Proceedings from the United States’ Delaware Court of Chancery on Sept. 17 have shown that American multinational technology company Nvidia Corporation (NASDAQ: NVDA) is unwilling to reveal its internal record documents during the 2017 crypto craze in its ongoing class-action lawsuit.

Following allegations of misrepresenting facts and figures, Nvidia’s lawyers argued that the plaintiffs have failed to show a “credible basis” for why the company should be compelled to hand over the requested company documents. As reported, Nvidia is facing a class-action lawsuit on allegations that it misled investors as to how much its revenue relied on crypto miners buying its graphics processing units amid the 2017 bull run.

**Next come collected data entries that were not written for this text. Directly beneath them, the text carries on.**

{"formula": "K2 S2 Te1", "sg": "Cmc2_1", "xc": "r²SCAN+rVV10", "bulk modulus [GPa]": 22}
{"formula": "As1 P1 Sn1 Zn1", "sg": "I2_12_12_1", "xc": "ensemble Monte Carlo (on r²SCAN's valleys corrected by HSE06)", "mean velocity of electrons over their first 50 nm at 100 kV/cm [10⁷ cm/s]": 4.50, "drift velocity of electrons at 100 kV/cm [10⁷ cm/s]": 0.76}
{"formula": "Cu2ZnSnS4", "sg": "I-4", "xc": "Boltzmann equation in r²SCAN", "ratio of the best direction's lattice thermal conductivity to the worst's at 300 K by the Boltzmann equation in r2SCAN": 1.03, "lattice thermal conductivity in its worst direction at 300 K by the Boltzmann equation in r2SCAN [W/(m K)]": 9.29, "mean width of the phonons, as a share of their frequency, in r2SCAN at 300 K [%]": 2.1, "mean lattice thermal conductivity at 300 K by the Boltzmann equation in r2SCAN [W/(m K)]": 9.38, "experiment": "thermal conductivity = 5.1 W/(m K) (single crystal, 295 K, 3-omega method)"}
{"formula": "(201)-oriented Cu2 In1 Y2 surface", "sg": "P4/mbm", "xc": "DFT-r2SCAN", "surface energy [J/m2]": 1.14}
{"formula": "chalcopyrite BeSnAs2", "sg": "I-42d", "xc": "self-consistent phonons (a learned potential corrected by r²SCAN, on DFT's structure as the potential relaxed it when warm)", "temperature from which it is stable by SCPH in a potential corrected to r2SCAN [K]": 0.0, "anharmonicity σ, without zero-point motion, at 600 K by SCPH in a potential corrected to r2SCAN": 0.25, "static frequency of the softest mode that doubles the cell at 600 K by SCPH in a potential corrected to r2SCAN [cm⁻¹]": 59, "static frequency of the lowest optical mode at Γ at 600 K by SCPH in a potential corrected to r2SCAN [cm⁻¹]": 81, "static frequency of the lowest optical mode at Γ, if it's polar, at 600 K by SCPH in a potential corrected to r2SCAN [cm⁻¹]": 81, "lowest static frequency in the superlattice at 600 K by SCPH in a potential corrected to r2SCAN [cm⁻¹]": 42}
{"formula": "BaSr2Mn2Si4O14", "sg": "C2", "xc": "DFT-r2SCAN", "remark": "the magnetic order is undecided", "net moment [μB/atom]": 0.35}
{"formula": "N5 Sr5 Ta1", "sg": "Pbcm", "xc": "a photodiode's simulation (drift-diffusion, with HSE06's gap and AMSET on r²SCAN's bands)", "photodiode bandwidth [GHz]": 2.45, "bandwidth-efficiency product [GHz]": 2.45, "saturation current density [A/cm²]": 179.4, "quantum efficiency at 355 nm [%]": 100}
{"formula": "Be1 Mg1 Te2", "sg": "I-42d", "xc": "DD-r²SCANH with spin-orbit coupling", "calculated band gap [eV]": 3.09}
{"formula": "La3 Si3 Zn1", "sg": "Cmcm", "xc": "DFT-r2SCAN", "ratio of the second-greatest to the greatest of the three principal plasma energies": 0.88, "share of sunlight that a flat surface absorbs [%]": 48, "transmittance of daylight through a film 200 nm thick [%]": 0.00, "plasmonic quality −ε1/ε2 at 555 nm": 0.00, "reflectance at 555 nm [%]": 51, "contrast of the reflectance between polarisations at 555 nm [points]": 5}
{"formula": "TiFe4Ni15", "sg": "P4/mmm", "xc": "DFT-r2SCAN", "energy of formation [eV/atom]": -0.18}
{"formula": "Co2 Fe8 Ga1", "sg": "C2/m", "xc": "DFT-r2SCAN", "volume [Å³/atom]": 11.8}
{"formula": "Nb1 O6 Sb1 Ti1", "sg": "Cc", "xc": "DFT-r2SCAN", "density [g/cm³]": 5.35, "energy above competing phases [meV/atom]": 10, "cohesive energy [eV/atom]": 6.05}
{"formula": "MgCd", "sg": "Pm-3m", "xc": "r²SCAN+rVV10", "energy of formation [eV/atom]": -0.09, "experiment": "MgCd (Pmma): formation enthalpy = -16.7 kJ/mol (298 K)"}
{"formula": "AgCd2AlS4", "sg": "I-42m", "xc": "r²SCANh", "net moment [μB/atom]": 0.00}
{"formula": "Al8 Fe4 Tb1", "sg": "I4/mmm", "xc": "DFT-r2SCAN", "shear modulus [GPa]": 89, "Young's modulus [GPa]": 214}
{"formula": "Ba1 O7 Te3", "sg": "P2_1/c", "xc": "Boltzmann equation in r²SCAN", "share of the lattice thermal conductivity that is tunnelling between modes at 300 K by the Boltzmann equation in r2SCAN [%]": 41.61, "ratio of the best direction's lattice thermal conductivity to the worst's at 300 K by the Boltzmann equation in r2SCAN": 1.41, "lattice thermal conductivity in its worst direction at 300 K by the Boltzmann equation in r2SCAN [W/(m K)]": 0.90, "mean width of the phonons, as a share of their frequency, at 300 K by the Boltzmann equation in r2SCAN [%]": 3.94, "mean lattice thermal conductivity in r2SCAN at 300 K [W/(m K)]": 1.03}
{"formula": "LiLa2Sn6", "sg": "Cmmm", "xc": "DFT-r2SCAN", "density [g/cm³]": 6.73, "energy above competing phases [meV/atom]": 22, "cohesive energy [eV/atom]": 3.77, "states at Fermi level [per eV per atom]": 0.25}
{"formula": "Ca(BrO3)2·H2O", "sg": "P2_1/c", "xc": "DFT-r2SCAN", "energy of formation [eV/atom]": -0.79}
{"formula": "(0001)-oriented Ca1 N2 Zn2 surface", "sg": "P-3m1", "xc": "HSE06, as a correction to r²SCAN", "ionisation energy by HSE06 [eV]": 4.19, "electron affinity by HSE06 [eV]": 2.30}
{"formula": "sodalite-type Sr4Al6WO16", "sg": "I-43m", "xc": "DFT-r2SCAN", "shear modulus [GPa]": 45, "Young's modulus [GPa]": 116}
{"formula": "ordered Hf0.5Ti0.5O2", "sg": "P2/c", "xc": "r²SCAN+U", "energy of formation [eV/atom]": -3.58, "experiment": "HfTiO4 (orthorhombic alpha-PbO2 type, disordered, Pbcn): formation enthalpy = -2034 kJ/mol (powder, 298 K, oxide-melt solution calorimetry with tabulated oxide enthalpies)"}
{"formula": "Cd2 Mg1 Se3", "sg": "Cmc2_1", "xc": "G0W0 from r²SCAN (with r²SCAN's spin-orbit coupling added)", "calculated least direct gap by G0W0 with spin-orbit coupling [eV]": 2.61, "calculated excess of the least direct gap over the band gap by G0W0 with spin-orbit coupling [eV]": 0.00}
{"formula": "Co1 Cu2 O6 Te1", "sg": "I2_12_12_1", "xc": "r²SCAN+U+rVV10", "shear modulus [GPa]": 63, "Young's modulus [GPa]": 169}
{"formula": "Cu2 Zn3 Zr1", "sg": "P6/mmm", "xc": "r²SCAN+rVV10, for the best-conducting or the mean polarisation", "remark": "above a zero of ε1 at 2.37 eV that is too damped to count", "energy of the lowest plasmon for the best-conducting or the mean polarisation [eV]": 13.23}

Nvidia’s representative Patrick Gibbs of Cooley LLP noted that the plaintiff is a stakeholder of Nvidia and thus has an interest in the firm while scorning the move to “rest on a paper record” at trial without offering live testimony as to their purpose for demanding that Nvidia hand over its internal documents

Following this tug of words, the court asked both Nvidia’s representatives and the plaintiff to submit post-trial briefings drawing on Nvidia’s argument and why it should allow it not to reveal the company’s documents

Nvidia Lawsuit Shows a Pattern

As the Nvidia lawsuit looms, a certain pattern may be recounted following the company’s past lawsuits. In July 2008, Nvidia took a write-down of approximately $200 million on its first-quarter revenue, after reporting that certain mobile chipsets and GPUs produced by the company had “abnormal failure rates” due to manufacturing defects. Nvidia, however, did not reveal the affected products.

The company also became the subject of a class-action lawsuit back in 2008 over the defects, claiming that the faulty GPUs had been incorporated into certain laptop models manufactured by Apple Inc (NASDAQ: AAPL), Dell Technologies Inc (NYSE: DELL), and Hewlett-Packard Company (NYSE: HPQ). The company settled this lawsuit when it reached an agreement that it will reimburse the owners of the affected laptops and offered outright replacement in some cases.

Firm Still Uptight in its Corporate Investment

While the company left the crypto business as its GPU hardware sales tanked following the toning down of the crypto market surge in 2018, the company is still prominent in maintaining its investment portfolio across the board.

The company made the headlines on Monday when it announced it will be buying British semiconductor giant Arm Holdings SoftBank Group Corp (OTCMKTS: SFTBY) in a deal worth $40 billion.

As Coinspeaker reported earlier, Nvidia doesn’t aim to change Arm’s licensing model post-acquisition. The company said that it won’t be doing anything that would cause clients to walk away. Speaking about their focus on data centers, Chief Executive Officer of Nvidia Jensen Huang said:

“What will change is the rate of our roadmap. We know for sure that data centers and clouds are clamoring for the Arm microprocessor, the Arm CPU.”

This way, the company will seek ways to prevent lawsuits that have plagued it in recent times.